What you should do:
In the TRILL parameters passage, what description is given to the bit allocated from the capability bits in the PORT-TRILL-VER sub-TLV?

Passage for review:
┌────────

1. The nickname 0xFFC1, which was reserved by [RFC6325], is allocated for use in the TRILL Header Egress Nickname field to indicate an OOMF (Overload Originated Multi-destination Frame).
2. Bit 1 from the seven previously reserved (RESV) bits in the per-neighbor "Neighbor RECORD" in the TRILL Neighbor TLV [RFC7176] is allocated to indicate that the RBridge sending the TRILL Hello volunteers to provide the OOMF forwarding service described in Section 2.4.2 to such frames originated by the TRILL switch whose SNPA (MAC address) appears in that Neighbor RECORD. The description of this bit is "Offering OOMF service".
3. Bit 0 is allocated from the capability bits in the PORT-TRILL-VER sub-TLV [RFC7176] to indicate support of the VLANs Appointed sub-TLV [RFC7176] and the VLAN inhibition setting mechanisms specified in [RFC6439bis]. The description of this bit is "Hello reduction support".
All references to [RFC7180] in the "Transparent Interconnection of Lots of Links (TRILL) Parameters" registry have been replaced with references to this document, except that the Reference for bit 0 in the PORT-TRILL-VER Sub-TLV Capability Flags has been changed to [RFC6439bis].

└────────

Dataset excerpt:

┌────────

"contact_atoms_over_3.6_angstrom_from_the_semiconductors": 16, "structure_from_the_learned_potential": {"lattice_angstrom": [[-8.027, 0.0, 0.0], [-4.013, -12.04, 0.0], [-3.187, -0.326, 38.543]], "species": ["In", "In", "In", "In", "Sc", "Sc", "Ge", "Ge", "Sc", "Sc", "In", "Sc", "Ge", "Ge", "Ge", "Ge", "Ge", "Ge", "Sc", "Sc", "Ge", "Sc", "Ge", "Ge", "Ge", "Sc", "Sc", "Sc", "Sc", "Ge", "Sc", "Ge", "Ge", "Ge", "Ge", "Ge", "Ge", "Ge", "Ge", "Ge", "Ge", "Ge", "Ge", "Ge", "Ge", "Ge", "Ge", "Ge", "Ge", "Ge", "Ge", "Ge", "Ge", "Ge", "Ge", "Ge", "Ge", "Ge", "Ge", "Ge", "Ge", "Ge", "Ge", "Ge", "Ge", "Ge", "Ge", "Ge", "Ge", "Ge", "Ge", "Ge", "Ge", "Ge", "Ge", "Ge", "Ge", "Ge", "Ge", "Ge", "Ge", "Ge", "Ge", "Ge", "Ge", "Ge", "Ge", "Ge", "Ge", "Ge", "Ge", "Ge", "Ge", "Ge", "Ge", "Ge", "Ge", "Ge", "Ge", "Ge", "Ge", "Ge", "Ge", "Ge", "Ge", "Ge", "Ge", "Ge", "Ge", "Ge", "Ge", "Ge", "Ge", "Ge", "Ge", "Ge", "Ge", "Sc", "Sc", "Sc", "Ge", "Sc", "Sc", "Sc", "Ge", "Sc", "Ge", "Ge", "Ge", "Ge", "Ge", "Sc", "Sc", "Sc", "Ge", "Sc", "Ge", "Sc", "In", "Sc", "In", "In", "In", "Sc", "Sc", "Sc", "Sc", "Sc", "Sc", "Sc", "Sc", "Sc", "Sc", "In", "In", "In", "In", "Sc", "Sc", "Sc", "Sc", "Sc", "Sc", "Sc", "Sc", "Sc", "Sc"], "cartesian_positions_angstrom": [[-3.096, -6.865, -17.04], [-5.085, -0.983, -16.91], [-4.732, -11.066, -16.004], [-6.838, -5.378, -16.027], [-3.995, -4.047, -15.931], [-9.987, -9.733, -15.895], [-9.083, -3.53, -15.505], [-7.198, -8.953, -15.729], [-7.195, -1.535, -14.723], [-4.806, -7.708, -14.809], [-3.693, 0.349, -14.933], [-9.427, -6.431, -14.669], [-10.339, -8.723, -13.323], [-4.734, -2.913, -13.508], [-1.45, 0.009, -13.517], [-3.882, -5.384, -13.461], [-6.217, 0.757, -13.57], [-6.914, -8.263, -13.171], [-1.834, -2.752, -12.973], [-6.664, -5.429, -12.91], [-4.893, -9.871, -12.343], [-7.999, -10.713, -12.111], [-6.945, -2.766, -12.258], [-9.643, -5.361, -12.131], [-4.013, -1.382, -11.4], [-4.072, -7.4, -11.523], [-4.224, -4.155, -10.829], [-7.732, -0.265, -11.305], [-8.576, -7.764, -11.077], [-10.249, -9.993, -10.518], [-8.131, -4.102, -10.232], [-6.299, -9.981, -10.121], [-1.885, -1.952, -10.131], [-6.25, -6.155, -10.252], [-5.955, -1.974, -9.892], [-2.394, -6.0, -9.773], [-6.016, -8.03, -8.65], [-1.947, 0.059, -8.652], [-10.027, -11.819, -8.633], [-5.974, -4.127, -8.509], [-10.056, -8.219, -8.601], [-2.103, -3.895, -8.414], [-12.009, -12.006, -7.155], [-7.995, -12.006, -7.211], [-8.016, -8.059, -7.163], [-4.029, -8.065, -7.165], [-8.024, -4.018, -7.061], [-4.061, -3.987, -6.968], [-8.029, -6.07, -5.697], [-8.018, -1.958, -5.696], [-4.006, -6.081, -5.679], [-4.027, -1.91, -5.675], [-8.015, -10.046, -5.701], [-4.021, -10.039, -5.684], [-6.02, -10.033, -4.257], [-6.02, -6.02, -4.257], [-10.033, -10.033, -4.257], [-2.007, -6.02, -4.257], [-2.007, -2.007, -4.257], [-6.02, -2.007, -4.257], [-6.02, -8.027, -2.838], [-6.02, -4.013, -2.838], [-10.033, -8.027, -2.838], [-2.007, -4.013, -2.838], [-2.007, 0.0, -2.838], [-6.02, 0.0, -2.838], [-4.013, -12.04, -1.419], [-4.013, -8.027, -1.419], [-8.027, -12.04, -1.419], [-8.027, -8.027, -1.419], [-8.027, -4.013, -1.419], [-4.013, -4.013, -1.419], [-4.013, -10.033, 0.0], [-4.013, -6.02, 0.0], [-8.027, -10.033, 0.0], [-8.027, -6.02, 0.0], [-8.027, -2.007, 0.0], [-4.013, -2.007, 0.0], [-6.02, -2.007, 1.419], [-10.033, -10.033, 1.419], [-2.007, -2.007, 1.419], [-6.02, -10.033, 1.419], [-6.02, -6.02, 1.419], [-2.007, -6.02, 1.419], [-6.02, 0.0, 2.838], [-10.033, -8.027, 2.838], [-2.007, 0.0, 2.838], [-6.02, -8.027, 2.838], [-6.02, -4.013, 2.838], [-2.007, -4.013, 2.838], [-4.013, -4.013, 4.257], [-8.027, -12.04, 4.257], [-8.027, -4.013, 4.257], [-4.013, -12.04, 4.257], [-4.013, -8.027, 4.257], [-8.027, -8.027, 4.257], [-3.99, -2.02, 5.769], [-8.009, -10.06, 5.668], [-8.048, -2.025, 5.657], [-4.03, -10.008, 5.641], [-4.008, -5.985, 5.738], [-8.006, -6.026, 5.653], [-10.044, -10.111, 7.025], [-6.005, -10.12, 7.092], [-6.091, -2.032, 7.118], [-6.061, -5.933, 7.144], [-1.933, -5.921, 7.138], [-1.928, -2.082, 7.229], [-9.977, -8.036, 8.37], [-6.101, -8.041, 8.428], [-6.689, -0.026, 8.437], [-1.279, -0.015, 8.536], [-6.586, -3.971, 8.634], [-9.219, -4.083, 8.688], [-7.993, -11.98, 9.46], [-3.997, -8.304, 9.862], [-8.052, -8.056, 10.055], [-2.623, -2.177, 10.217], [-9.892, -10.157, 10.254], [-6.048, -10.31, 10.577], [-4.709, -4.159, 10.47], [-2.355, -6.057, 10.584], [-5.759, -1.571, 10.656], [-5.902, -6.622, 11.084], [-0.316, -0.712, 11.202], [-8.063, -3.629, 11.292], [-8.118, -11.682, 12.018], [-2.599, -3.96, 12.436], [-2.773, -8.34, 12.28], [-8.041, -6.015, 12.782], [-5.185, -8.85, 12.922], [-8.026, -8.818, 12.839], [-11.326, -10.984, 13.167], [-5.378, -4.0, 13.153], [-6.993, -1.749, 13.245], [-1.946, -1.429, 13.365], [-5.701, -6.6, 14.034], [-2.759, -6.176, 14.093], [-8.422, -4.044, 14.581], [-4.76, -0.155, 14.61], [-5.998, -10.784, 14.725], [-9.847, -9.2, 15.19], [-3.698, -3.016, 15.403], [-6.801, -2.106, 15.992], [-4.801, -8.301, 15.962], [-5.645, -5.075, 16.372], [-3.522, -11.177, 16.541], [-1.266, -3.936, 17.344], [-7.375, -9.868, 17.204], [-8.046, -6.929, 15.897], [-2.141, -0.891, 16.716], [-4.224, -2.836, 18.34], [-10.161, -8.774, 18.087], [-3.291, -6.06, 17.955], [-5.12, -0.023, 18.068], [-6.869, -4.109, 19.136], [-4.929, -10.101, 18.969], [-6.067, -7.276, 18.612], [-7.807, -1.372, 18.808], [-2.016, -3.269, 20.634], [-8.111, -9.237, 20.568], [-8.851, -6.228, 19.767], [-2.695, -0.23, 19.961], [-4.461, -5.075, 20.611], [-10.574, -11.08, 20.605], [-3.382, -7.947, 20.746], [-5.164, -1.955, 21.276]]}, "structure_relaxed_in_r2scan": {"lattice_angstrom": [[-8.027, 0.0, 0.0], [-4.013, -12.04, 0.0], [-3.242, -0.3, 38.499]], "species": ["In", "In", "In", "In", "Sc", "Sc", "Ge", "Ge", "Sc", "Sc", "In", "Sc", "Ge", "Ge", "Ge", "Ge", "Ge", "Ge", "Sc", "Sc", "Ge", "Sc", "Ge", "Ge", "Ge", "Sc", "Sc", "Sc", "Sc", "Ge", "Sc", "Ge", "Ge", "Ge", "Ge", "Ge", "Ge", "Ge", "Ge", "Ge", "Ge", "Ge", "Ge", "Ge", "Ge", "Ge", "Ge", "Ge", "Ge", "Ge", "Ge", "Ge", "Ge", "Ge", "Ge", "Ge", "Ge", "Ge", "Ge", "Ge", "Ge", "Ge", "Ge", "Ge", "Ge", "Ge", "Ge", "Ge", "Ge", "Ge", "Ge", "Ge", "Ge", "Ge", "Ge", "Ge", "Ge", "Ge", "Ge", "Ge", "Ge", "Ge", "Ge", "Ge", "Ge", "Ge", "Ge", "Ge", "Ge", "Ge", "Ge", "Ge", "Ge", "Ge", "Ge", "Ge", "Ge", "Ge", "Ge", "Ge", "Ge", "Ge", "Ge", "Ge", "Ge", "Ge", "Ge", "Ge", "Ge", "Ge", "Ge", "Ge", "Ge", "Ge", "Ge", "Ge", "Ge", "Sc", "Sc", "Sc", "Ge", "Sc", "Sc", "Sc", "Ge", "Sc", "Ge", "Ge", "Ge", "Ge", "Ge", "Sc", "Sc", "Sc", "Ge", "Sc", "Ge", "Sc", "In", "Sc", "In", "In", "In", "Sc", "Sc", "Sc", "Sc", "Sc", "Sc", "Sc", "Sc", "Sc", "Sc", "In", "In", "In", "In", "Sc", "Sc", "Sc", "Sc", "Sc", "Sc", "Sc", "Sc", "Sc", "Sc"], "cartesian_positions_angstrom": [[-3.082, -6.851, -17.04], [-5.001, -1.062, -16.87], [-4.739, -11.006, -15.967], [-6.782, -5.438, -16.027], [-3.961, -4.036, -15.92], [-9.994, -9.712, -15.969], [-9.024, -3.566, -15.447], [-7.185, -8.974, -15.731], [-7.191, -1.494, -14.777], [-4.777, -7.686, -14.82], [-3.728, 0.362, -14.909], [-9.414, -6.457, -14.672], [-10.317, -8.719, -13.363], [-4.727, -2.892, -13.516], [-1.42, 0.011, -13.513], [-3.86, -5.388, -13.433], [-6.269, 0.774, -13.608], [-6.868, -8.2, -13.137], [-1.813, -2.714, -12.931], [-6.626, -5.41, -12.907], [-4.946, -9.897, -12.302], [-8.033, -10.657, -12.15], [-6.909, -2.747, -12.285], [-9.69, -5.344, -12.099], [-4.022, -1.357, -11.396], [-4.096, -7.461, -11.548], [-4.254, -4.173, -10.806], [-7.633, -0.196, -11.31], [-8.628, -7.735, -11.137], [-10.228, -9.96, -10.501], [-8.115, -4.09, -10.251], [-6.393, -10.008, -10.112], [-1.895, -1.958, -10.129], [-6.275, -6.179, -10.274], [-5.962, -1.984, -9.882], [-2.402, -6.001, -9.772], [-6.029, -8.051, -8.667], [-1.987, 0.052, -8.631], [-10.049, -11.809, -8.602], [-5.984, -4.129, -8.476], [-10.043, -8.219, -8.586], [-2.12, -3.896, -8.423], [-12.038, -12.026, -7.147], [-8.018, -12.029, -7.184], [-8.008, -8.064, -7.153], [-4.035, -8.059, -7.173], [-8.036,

└────────

Response:
"Hello reduction support"